_Text block:_
One way to re-use collateral is to re-pledge, or rehypothecate it. This creates liquidity for individual market participants and across the market, increasing access to capital for businesses and delivering social benefits. Even the creation of “collateral chains” (see below) has positive benefits in increasing the interdependence of agents across the market.

History of rehypothecation

Hypothecation — collateralization of loans — is a very ancient practice, of which the first recorded example is the pawn shop. For loans like this to make sense there has to be a money market, and in feudal societies access to money usually came via land grants; loans were based on reputation where they were made at all. In more advanced societies, access to credit accelerates the economy and individual participants desire it for leverage, so a money market evolves, sometimes quite rapidly. The oldest collateralized loan documentation we have comes from a pawn shop in Tang Dynasty China, around 650AD.

The step from hypothecation to rehypothecation is a complex one and the specific form of rehypothecation we see in today’s money markets is an outgrowth of the English common-law concept of right of use, a part of the body of common law dealing with ownership, possession and custody.

_Your instructions:_ From the rehypothecation text, list every matter that the part of the body of common law containing the "right of use" concept is said to deal with.

_Given information:_
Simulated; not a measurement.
{"formula": "Ga3AlN4", "space_group": "Cm", "property": "point defect", "of": {"defect": "Si on Ga's site", "site": ["Ga", "2a", 0, 0, 0]}, "method": {"name": "DD-RSH-CAM supercell at one k-point, with the atoms held where r²SCAN left them after a search in PBEsol, and corrected for its size", "program": "VASP 6.6.1, with our DFT code for the band gap and the permittivities, and pydefect 0.10.1 for the correction", "known_error": "Seventeen donors' levels were 0.19 eV from measured ones on average, but the six deeper than 0.1 eV were 0.4 off and the worst 1.7."}, "notes": ["A DX centre isn't ruled out, since the search has missed that deep state of charge −1 in other such donors. Only the nearest neighbours are listed, so longer bonds may be left out.", "A shallow level's depth isn't the hybrid's own, since the model takes its mass and permittivity from the study in r²SCAN.", "The remaining notes are on the crystal's structure and ground state.", "The gap in r²SCAN is typically 20 to 30% too narrow, by our tests."], "caution": "Some of these results are doubtful; see the notes after them.", "values": {"host_band_gap_eV": 4.26, "stable_charges": [1, 0], "further_charges_may_be_stable": true, "transition_levels": [{"charges": "+1/0", "above_valence_band_eV": 4.23, "below_conduction_band_eV": 0.04, "kind": "shallow donor"}]}, "structure": {"cell": {"a": 11.647, "b": 3.164, "c": 5.477, "beta": 118.05}, "sites": [["Ga", "2a", 0, 0, 0], ["Ga", "2a", 0.2487, 0, 0.5817], ["Ga", "2a", 0.498, 0, 0.4964], ["Al", "2a", 0.7482, 0, 0.0808], ["N", "2a", 0.1908, 0, 0.1837], ["N", "2a", 0.4379, 0, 0.7712], ["N", "2a", 0.6879, 0, 0.6937], ["N", "2a", 0.9332, 0, 0.2651]], "relaxed_in": "r²SCAN", "starting_structure": "an ordered model of a disordered alloy, made by putting other elements into a structure from the Materials Project or the Crystallography Open Database and relaxing it with the learned potential PET-OMat"}, "ground_state": {"method": "r²SCAN", "program": "our DFT code", "energy_above_hull_meV_per_atom": 4, "magnetic_order": "none"}, "notes_on_the_results": {"notes": ["Charges from +1 to −1 were calculated, in a supercell of 72 atoms whose images lie 9.5 Å apart. There, at one mean-value k-point, away from Γ, VASP relaxed ten defect structures with PBEsol, and then, with r²SCAN, the best at each charge that the defect held. A relaxation stops, often at its first step in the second functional, once it is predicted to gain under 4 meV more in the first or 8 meV in the second, and that gain is counted. One that runs out of steps may have up to 50 meV left. The size correction (after Kumagai and Oba) uses a static permittivity of 9.0 to 10.1 by axis. Of three sites it is on the one that is lowest at a charge of +1, by 0.00 and 0.12 eV in PBEsol. Its other charges were started only there, and on another site its levels may differ.", "VASP then ran DD-RSH-CAM on two of the defect's structures and on the perfect cell, with the atoms held. Those are the states that were stable in r²SCAN or might become so, and the hybrid hasn't tested any other charge. The valence-band top is the perfect cell's highest level, moved by r²SCAN's step from its k-point to the true top, and the gap of 4.3 eV is DD-RSH-CAM's by our DFT code. DD-RSH-CAM's share of exact exchange falls from 100% at short range to 20% at long range, which is the inverse of the crystal's electronic permittivity, and is half way between at 0.3 Å.", "As the Fermi level rises through the gap, the defect's charge goes from +1 to 0. (+1/0) is shallow: no deeper state of its electron was found, and a hydrogen-like model with a calculated band mass of 0.22 free-electron masses binds it by roughly 0.035 eV. No negative state was found to be stable in the gap.", "Counting from the valence-band top, the study from r²SCAN's energies, in HSE06's gap of 3.7 eV, has (+1/0) shallow, about 0.035 eV from the conduction-band bottom by a hydrogen-like model.", "At a charge of +1, it has 4 N at 1.77 Å, where Ga had 4 N at 1.93 to 1.96 Å.", "In DD-RSH-CAM some of the charge is in a band at a charge of 0, so that state is left out.", "These further numbers aren't settled. A state at a charge of 0 isn't counted, since some of the charge is in a band. If it is counted, then by DD-RSH-CAM's own states, at +1 and 0, (+1/0) lies 0.43 eV inside the conduction band. The energy of so spread an electron depends on the cell. At its one k-point, the perfect crystal's lowest empty level lies 1.08 eV above the conduction-band bottom, and the electron gains up to 0.38 eV by exchange with itself.", "Another form of this crystal is 1 meV per atom lower, so this one may be unstable to a distortion that this supercell can't hold."]}, "run_times": {"this_property": ["Our DFT code, r²SCAN DFPT permittivity and Born charges with their ground state (8 atoms, 200 k-points, further k-points of its own for the field's response): 10 s on 16 vCPUs (AMD EPYC).", "Our DFT code, RPA@r²SCAN dielectric matrix at one q-point with its ground state (8 atoms, 6 k-points, 799 empty bands, 150 eV screening cutoff): 14 s on 4 vCPUs (AMD EPYC).", "Our DFT code, DD-RSH-CAM single point (8 atoms, 135 k-points): 35 s on 16 vCPUs (AMD EPYC).", "Our DFT code, r²SCAN single point (8 atoms, 120 k-points): 7 s on 4 vCPUs (AMD EPYC).", "Our DFT code, HSE06 single point (8 atoms, 135 k-points): 28 s on 16 vCPUs (AMD EPYC).", "Our DFT code, r²SCAN single point with band energies (8 atoms, 243 k-points, bands at 4 k-points): 7 s on 4 vCPUs (AMD EPYC).", "Our DFT code, r²SCAN DFPT Γ-point phonons, permittivity and Born charges with their ground state (8 atoms, 200 k-points, further k-points of its own for the field's response): 19 s on 16 vCPUs (AMD EPYC).", "pydefect, finite-size charge corrections, 10 runs: 2 to 3 s each on 4 vCPUs, summing to 23 s.", "Its runs, timed or not, include those on the perfect crystal, and the semilocal search for the defect's structures."]}}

_Solution for this problem:_
- ownership
- possession
- custody